Juvenile Crime: Nation needs to crack down

By Rep. BILL McCOLLUM

For Scripps Howard News Service

Headlines about teen-agers who lured two pizza deliverymen to a remote location to kill them sent shivers up the spine. These teens carried out a random, cold-blooded murder, teens who in most states would be considered too young to buy cigarettes or liquor. Sadly, this is not an isolated incident.

America's juvenile justice system is broken. Violent juvenile crime is a national epidemic, and unless something is done, it will soon get worse. Offenders under the age of 18 commit more than one out of every five violent crimes in American. In 1995 they were responsible for almost 2 million violent crimes.

Eighteen year-old males commit more murders than any age group, and 17 year-olds commit more rapes. Juveniles 15 and younger were responsible for 64 percent of the violent offenses handled by the juvenile courts in 1994.
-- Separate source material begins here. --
Ba3Ge4Te [#161] | ML-r²SCAN+rVV10 | estimated band gap Eg 1.24 eV
SnTa2Te4 [#166] | ML-optB86b-vdW | estimated band gap Eg 0.00 eV
YIn(BO3)2 [#148], oxygen vacancy diffusion, ion charge: -2, path: the easiest | ML-r²SCAN on a learned potential's paths | E_mig 0.94 eV
ML WS2 contacted by Ag (110) | ML-r²SCAN+rVV10 with HSE06 band edges (remark: this method failed a lab check) | n-type SBH 0.39 eV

If these trends continue, juvenile arrests for violent crimes will more than double by 2010. By then, America will experience a 31 percent increase in teen-agers, including a wave of highly crime-prone males - teens from fatherless homes growing up in neighborhoods where gangs, drugs and violence are commonplace and consequences for misbehavior are almost nonexistent.

Our juvenile justice system is unprepared for this coming storm, and its failures have contributed to the magnitude of the present problem. In most states and communities only 10 percent of violent juvenile offenders receive any secure confinement. That small percentage is back on the street on average in 353 days.

Many juveniles receive no punishment at all; nearly 40 percent of violent juvenile offenders have their cases dismissed. It's not unusual for a youngster to come before a juvenile judge 10 or 12 times before any punishment is imposed.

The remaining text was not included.